Your borg version (borg -V).
borg 1.2.0
Question
I'm looking for a way to merge the many small segment files borg creates during normal operation into fewer bigger ones. The underlying storage I use is optimized for large files, but since archives are created frequently I end up with many small files that don't even come close to max_segment_size.
After looking at the code I was able to modify the compact routing to produce the desired result, but I was wondering if there is another (less-hackish) way to do the same thing.
borg does not try to optimize for (very) large files. if it creates a relatively small segment file way below max_segment_size because there was not more data at the time of writing, this is not considered a problem as of now.
what borg does try to avoid is creating extremely many very-small files (like the tons of 17b files it created in 1.1.x due to a bug), but a small amount of these is also considered acceptable and intended (like e.g. having the manifest and final commit in separate files - this is done because the manifest is regularly re-written, so having it separately causes less I/O).
after initially creating a segment file, it is usually not modified any more. the only exception is if it gets "holes" and borg compact finds enough holes in it so it seems worth compacting it. Then all non-deleted entries get read and rewritten to a new segment file.
so, guess the hack you made is to trigger that rewriting just based on the size of a segment file? for your situation that is desirable (if having a big segment file size is more important than the additional I/O caused by this is undesirable).
what kind of storage do you use and why exactly are smaller files a problem?
I see.

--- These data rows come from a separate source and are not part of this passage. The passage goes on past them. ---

Relaxed surfaces of GaAl3O6 (P-1)

Miller indices refer to the conventional cell with roughly a = 5.7 Å, b = 5.9 Å, c = 6.2 Å, alpha = 76.2°, beta = 76.3°, gamma = 90.0°. A slab's termination, or an adsorbate's site, needn't be the most stable one. Unless it was free, the lattice is the bulk crystal's, which may come from another functional.

A (001) slab (18 Al, 6 Ga and 36 O atoms), relaxed in r2SCAN with the first 26 atoms held:
60
Lattice="5.6699 0 0 0.0012 5.8635 0 0 0 29.5465" pbc="T T F"
O 1.276 2.931 10.918
O 4.454 2.944 11.031
O 4.412 5.848 10.994
O 5.578 1.45 12.743
O 5.621 4.41 12.78
O 3.085 1.463 12.856
Al 4.245 2.932 12.939
O 3.063 4.395 12.928
Al 4.248 5.857 12.933
Ga 1.487 1.461 13.728
Al 1.489 4.396 13.722
O 4.373 0.048 14.791
O 4.379 2.88 14.793
O 1.436 2.979 14.754
O 1.443 5.811 14.756
Al 4.326 1.462 15.825
Ga 4.328 4.397 15.818
Al 1.568 0.001 16.613
O 2.752 1.463 16.619
Al 1.57 2.927 16.608
O 2.73 4.396 16.691
O 0.195 1.449 16.766
O 0.238 4.408 16.804
O 1.362 2.915 18.515
O 1.403 0.011 18.553
O 4.539 2.928 18.628
O 1.675 5.863 7
O 4.071 5.862 6.974
O 1.64 2.929 7.079
O 4.106 2.93 7.054
Al 2.877 1.467 7.275
Al 2.877 4.394 7.274
Al 0.033 2.93 7.886
Ga 0.031 5.861 7.857
O 0.013 1.507 8.936
O 0.016 4.353 8.934
O 2.906 1.41 9.084
O 2.903 4.451 9.08
Ga 2.874 2.931 10.083
Al 2.86 5.861 10.105
Al 0.114 1.461 10.813
Al 0.112 4.4 10.817
O 1.283 5.861 10.868
Al 0.034 1.458 18.73
Al 0.032 4.398 18.733
O 4.533 5.862 18.679
Al 2.957 5.861 19.441
Ga 2.942 2.927 19.464
O 2.913 1.407 20.466
O 2.909 4.449 20.463
O 0.13 1.505 20.612
O 0.132 4.352 20.61
Al 0.113 2.928 21.661
Ga 0.115 5.861 21.69
Al 2.938 1.465 22.273
Al 2.939 4.392 22.272
O 1.709 2.929 22.492
O 4.175 2.929 22.468
O 4.142 5.859 22.546
O 1.746 5.86 22.572
Relaxed structures: NiTiO3

In NiTiO3, a fraction x of the Ti atoms was replaced by Zr. Every composition used one cell of 10 atoms with 2 of these sites, and the atoms and the lattice relaxed.

Ni2ZrTiO6 (R3), spin-polarized, relaxed in HSE06:
{"group": "R3", "cell": {"a": 5.176, "c": 13.806}, "sites": [["Ni", "3a", 0, 0, 0.1503], ["Ni", "3a", 0, 0, 0.8507], ["O", "9b", 0.0363, 0.6944, 0.4149], ["O", "9b", 0.0434, 0.368, 0.9194], ["Ti", "3a", 0, 0, 0.3563], ["Zr", "3a", 0, 0, 0.6397]]}

Ni2ZrTiO6 (R3), spin-polarized, relaxed in PBEsol:
{"group": "R3", "cell": {"a": 5.156, "c": 13.559}, "sites": [["Ni", "3a", 0, 0, 0.1512], ["Ni", "3a", 0, 0, 0.8485], ["O", "9b", 0.0328, 0.6886, 0.4167], ["O", "9b", 0.0458, 0.3644, 0.9182], ["Ti", "3a", 0, 0, 0.3568], ["Zr", "3a", 0, 0, 0.6388]]}

Ni2ZrTiO6 (R3), spin-polarized, relaxed in r2SCAN:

The change I made to the compact routing works as you described. It considers all segments eligible for compaction, not only those in the hints file. The threshold code needed some minor tweaking too, as -threshold 0 did not work right away.
For storage I use a ext4 filesystem with parameters tuned for very large files with snapraid on top. So it's not really a problem but a nice-to-have feature. The filesystem has a larger byte/inode ratio among other settings which I cannot change.
Guess this is solved?